Fascinating. That's a good find Karen. I'm developing a theory that we focused so heavily on building up the transactional side of library systems that we didn't focus on innovation in service to the user. With the advent of powerful mainframes and investment in higher education we got lucky and had the computing power to develop highly efficient back end systems for libraries. I suspect the focus on highly efficient data exchange and circulation was the path of less resistance than innovations in the convenience of the catalog searcher.
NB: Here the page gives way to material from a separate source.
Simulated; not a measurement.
{"formula": "KNbO3", "space_group": "P4mm", "property": "electronic permittivity and Born charges", "method": {"name": "HSE06 perturbation theory, with the ions held, on the structure from r²SCAN", "program": "dft", "known_error": "In our tests of HSE06 on 19 crystals without moments, the electronic permittivity was typically 2% from the measured one, and at worst 35% too low."}, "notes": ["The indices and the reflectance, at normal incidence, hold well below the gap and above the vibrations, and the polarisability is by Clausius and Mossotti's relation. A single permittivity is a mean over directions, and the single index and the reflectance follow from the mean electronic permittivity. The principal indices are listed lowest first, and the birefringence is their spread.", "Tensors have x along a and y in the plane of a and b, and a Born tensor is that of the atom at its site's listed position, with a row for each direction of the field. An element's sites are numbered in the structure's order.", "The remaining notes are on the crystal's structure and ground state.", "The gap in r²SCAN is typically 20 to 30% too narrow, by our tests."], "caution": "Some of these results are doubtful; see the notes after them.", "values": {"electronic_permittivity": 4.68, "refractive_index": 2.16, "principal_refractive_indices": [2.045, 2.219, 2.219], "birefringence": 0.175, "reflectance_below_the_gap": 0.135, "electronic_polarisability_Å3_per_formula_unit": 8.53, "electronic_permittivity_tensor": [[4.93, 0, 0], [0, 4.93, 0], [0, 0, 4.18]], "born_charges_e": [{"site": "K", "mean": 1.16, "tensor": [[1.14, 0, 0], [0, 1.14, 0], [0, 0, 1.19]]}, {"site": "Nb", "mean": 8.0, "tensor": [[8.68, 0, 0], [0, 8.68, 0], [0, 0, 6.65]]}, {"site": "O1", "mean": -2.66, "tensor": [[-1.48, 0, 0], [0, -1.48, 0], [0, 0, -5.04]]}, {"site": "O2", "mean": -3.25, "tensor": [[-1.67, 0, 0], [0, -6.67, 0], [0, 0, -1.4]]}]}, "measured": ["Measured on KNbO3 (Amm2): electronic permittivity 4.69.", "Measured on KNbO3 (Amm2): electronic permittivity 4.5 (single crystal, at 1060 nm, square of refractive index at 1.06 um).", "Measured on KNbO3 (Amm2): refractive index 2.3.", "Measured on KNbO3 (Amm2): refractive index 2.21 (single crystal).", "Measured on KNbO3 (Amm2): refractive index 2.2 (single crystal, at 633 nm).", "Measured on KNbO3 (Amm2): size of the birefringence 0.1478 (single crystal).", "Measured on KNbO3 (orthorhombic, Amm2): size of the birefringence 0.1323 (single crystal, at 1064 nm).", "Measured on KNbO3 (orthorhombic, Amm2): size of the birefringence 0.1789 (single crystal, at 532 nm)."], "structure": {"cell": {"a": 3.975, "c": 4.107}, "sites": [["K", "1a", 0, 0, 0], ["Nb", "1b", 0.5, 0.5, 0.4829], ["O", "1b", 0.5, 0.5, 0.0337], ["O", "2c", 0.5, 0, 0.5269]], "relaxed_in": "r²SCAN", "starting_structure": "a calculated one from the Materials Project"}, "ground_state": {"method": "r²SCAN", "program": "dft", "energy_above_hull_meV_per_atom": 0, "magnetic_order": "none"}, "notes_on_the_results": {"notes": ["The structure's stability wasn't tested in HSE06. In r²SCAN a vibration at Γ is imaginary, at 124i cm⁻¹."]}, "run_times": {"this_property": ["HSE06 single point (5 atoms, 5×5×5 k-mesh): 11 s on 16 vCPUs (Intel Xeon).", "HSE06 DFPT permittivity and Born charges with their ground state (5 atoms, 5×5×5 k-mesh, further k-points of its own for the field's response): 25 s on 16 vCPUs (Intel Xeon).", "Together these used 9.6 vCPU-minutes."]}}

Or maybe our investment in backend and front end systems was equal, but we just lacked the disruptive ideas before we were inspired by the search engines in the 90s. Either way, I agree that the convenience of the searcher has not been the highest priority or we have just failed to achieve it. This is nice evidence that we are aware of it, but still struggling to achieve it.
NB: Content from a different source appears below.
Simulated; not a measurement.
{"formula": "Mg2Co5Ge4", "space_group": "Fmmm", "property": "plasma frequency and Fermi velocity", "method": {"name": "r²SCAN", "program": "The DFT code and BoltzTraP2 26.3.1", "known_error": "In our tests on 28 metals, its plasma frequencies missed the measured ones by 13% in the median and were mostly too high, most of all in the magnets Fe and FeSn, at 1.7 and 2.6 times the measured."}, "notes": ["BoltzTraP2 interpolated the bands from 1480 irreducible k-points. The sums over the Fermi surface are at 300 K, without spin–orbit coupling. The plasma frequency is Drude's, unscreened. All electrons are taken to have one mean free path λ, which isn't calculated. Correlations that make electrons heavier are left out.", "These are the figures of the magnetic order that is given, and can change much with that order.", "The remaining notes are on the crystal's structure and ground state.", "r²SCAN puts the magnetic metals Cr, Fe and Co too low in energy beside many of their compounds, so one that has been made can seem unstable, most of all where that element is among its competing phases.", "r²SCAN can give a metal moments that are too large, or that the real one lacks, and can choose the wrong order."], "caution": "The crystal's structure or ground state is in some doubt; see the notes after the results.", "structure": {"cell": {"a": 5.094, "b": 8.807, "c": 14.45}, "sites": [["Mg", "8i", 0, 0, 0.3936], ["Co", "4a", 0, 0, 0], ["Co", "8e", 0.25, 0.25, 0], ["Co", "8f", 0.25, 0.25, 0.25], ["Ge", "16m", 0, 0.16, 0.1299]], "relaxed_in": "r²SCAN", "starting_structure": "a calculated one from the Alexandria database"}, "values": {"plasma_frequency_eV": 3.18, "rms_fermi_velocity_1e5_m_per_s": 3.64, "resistivity_times_mean_free_path_1e-16_ohm_m2": 19.6, "lowest_plasma_frequency_eV": 2.3, "highest_plasma_frequency_eV": 4.35, "resistivity_times_mean_free_path_along_best_axis_1e-16_ohm_m2": 11.8, "resistivity_times_mean_free_path_along_worst_axis_1e-16_ohm_m2": 32.4, "spin_polarisation_of_current_percent": -39}, "ground_state": {"method": "r²SCAN", "program": "dft", "energy_above_hull_meV_per_atom": 145, "magnetic_order": "ferrimagnetic", "kind_of_order_is_decided_in_this_method": false}, "notes_on_the_results": {"notes": ["The plasma frequency is 4.35 eV along c, 2.48 along a and 2.30 along b, with a root mean square of 3.18.", "The resistivity times λ is 11.8 × 10⁻¹⁶ Ω m² along c, 26.8 along a and 32.4 along b, with a harmonic mean of 19.6.", "The mean plasma frequency is 1.76 eV for the majority spin and 2.66 eV for the minority spin, which add in squares. In these sums the two spins have 0.11 and 0.32 states per eV and atom, with root-mean-square velocities of 3.89 and 3.55 × 10⁵ m/s. With one relaxation time, the current's spin polarisation is 39%, in favour of the minority spin.", "The remaining notes are on the crystal's structure and ground state.", "The magnetic order is undecided, since the lowest states are too close to rank with confidence."]}, "run_times": {"this_property": ["r²SCAN single point with band energies, 9 runs (11 atoms, 600 k-points, spin-polarised): from 30 s (bands at 520 k-points) to 88 s (bands at 320 k-points) on 16 vCPUs, summing to 7.0 min.", "BoltzTraP2, band interpolation and Boltzmann transport, 4 runs (11 atoms, 11 bands): from 5 s (88 irreducible k-points) to 16 s (1,480 irreducible k-points) on 4 vCPUs (AMD EPYC), summing to 35 s.", "Together these used 1.9 vCPU-hours."]}}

Marylin Johnson Raisch said...

I think you mean, in your reading list, that you are reading the 2001 title: The Nature of 'A Work': Implications for the Organization of Knowledge by R. Smiraglia. Thanks. He was my library school professor back when Columbia U had a school. Great teacher!

Karen Coyle said...

Ted, I think you hit the nail on the head. My feeling is that transaction technology, including keyword retrieval, is the simplest and easiest thing we could do, and so we did it. Not only is it pure computing, without the need for user studies or ontological thinking, but it can be done without any change in cataloging. In a real sense, that was our charge at the time: take the MARC records "as is" and make a catalog out of them.
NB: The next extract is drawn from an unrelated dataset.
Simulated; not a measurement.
{"formula": "La4RuAg3", "space_group": "P4/mmm", "property": "Bader charges", "method": {"name": "r²SCAN, with Bader's analysis of the density", "program": "our DFT code", "known_error": "In our tests on over 100 crystals, our DFT code's and VASP's mean charges of an element differed by 0.01 e in the median, and by about 0.3 e at most, in perchlorates, where our DFT code's match a calculation with all the electrons."}, "notes": ["Sites are numbered by element in the order of the structure's list, and are given only where an element's atoms differ by 0.05 e or more.", "A Bader charge is not an oxidation state: in a salt it's usually smaller, and in an alloy it also counts how the atoms share the space.", "Our own script averages the atoms' charges, and gives any maximum of the density on a bond between two like atoms of a non-metal or metalloid to those atoms.", "Electrons between the atoms, as in an electride, count as an atom's unless the density has a maximum there."], "caution": "The crystal's structure or ground state is in some doubt; see the notes after the results.", "structure": {"cell": {"a": 3.653, "c": 15.759}, "sites": [["La", "2g", 0, 0, 0.1077], ["La", "2g", 0, 0, 0.3703], ["Ru", "1c", 0.5, 0.5, 0], ["Ag", "1d", 0.5, 0.5, 0.5], ["Ag", "2h", 0.5, 0.5, 0.2437]], "relaxed_in": "r²SCAN", "starting_structure": "a calculated one from the Alexandria database"}, "values": {"mean_charges_e": {"La": 1.25, "Ru": -1.52, "Ag": -1.16}, "charges_of_unlike_sites_e": {"Ag1": -1.26, "Ag2": -1.12}, "mean_basin_volumes_Å3": {"La": 23.8, "Ru": 26.9, "Ag": 29.4}}, "ground_state": {"method": "r²SCAN", "program": "our DFT code", "energy_above_hull_meV_per_atom": 68, "magnetic_order": "antiferromagnetic", "kind_of_order_is_decided_in_this_method": false}, "notes_on_the_results": {"notes": ["The remaining notes are on the crystal's structure and ground state.", "The magnetic order is undecided, since the lowest states are too close to rank with confidence. DFT often gives a metal weak moments that the real one lacks, so this one's may not be real.", "The ground state leaves out spin–orbit coupling, which is strong on Ru, and can change or remove the moments, and with them the order and any gap."]}, "run_times": {"this_property": ["Our DFT code, r²SCAN single point with Bader charges (16 atoms, 200 k-points, spin-polarised): 71 s on 16 vCPUs (AMD EPYC)."]}}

A key issue here is that technology split off from cataloging, so the technology of the catalog and the act of preparing the catalog through cataloging became separate functions. I'm still pondering how this happened; I lived through it and still I can't fathom how we missed this obvious flaw in our plans. I do recall that at the time we had conversations with cataloging departments, but at no time did anyone question the very basis of the catalog data as compare to the functionality of the online catalog. As I said in Part I, some catalogers criticized the fact that headings were no longer the organizing factors of the catalog, but I don't recall anyone questioning the validity of the continued creation of headings. Thinking back on it, it feels like one of those Twilight Zone episodes where there are alternate universes that don't mesh.

Adam Siegel said...

Great series. As for the disjunct between technology and technical services, library disinvestment in technical services staffing (downsizing, deskilling, and outsourcing the cataloging function) over the course of many decades is the main culprit.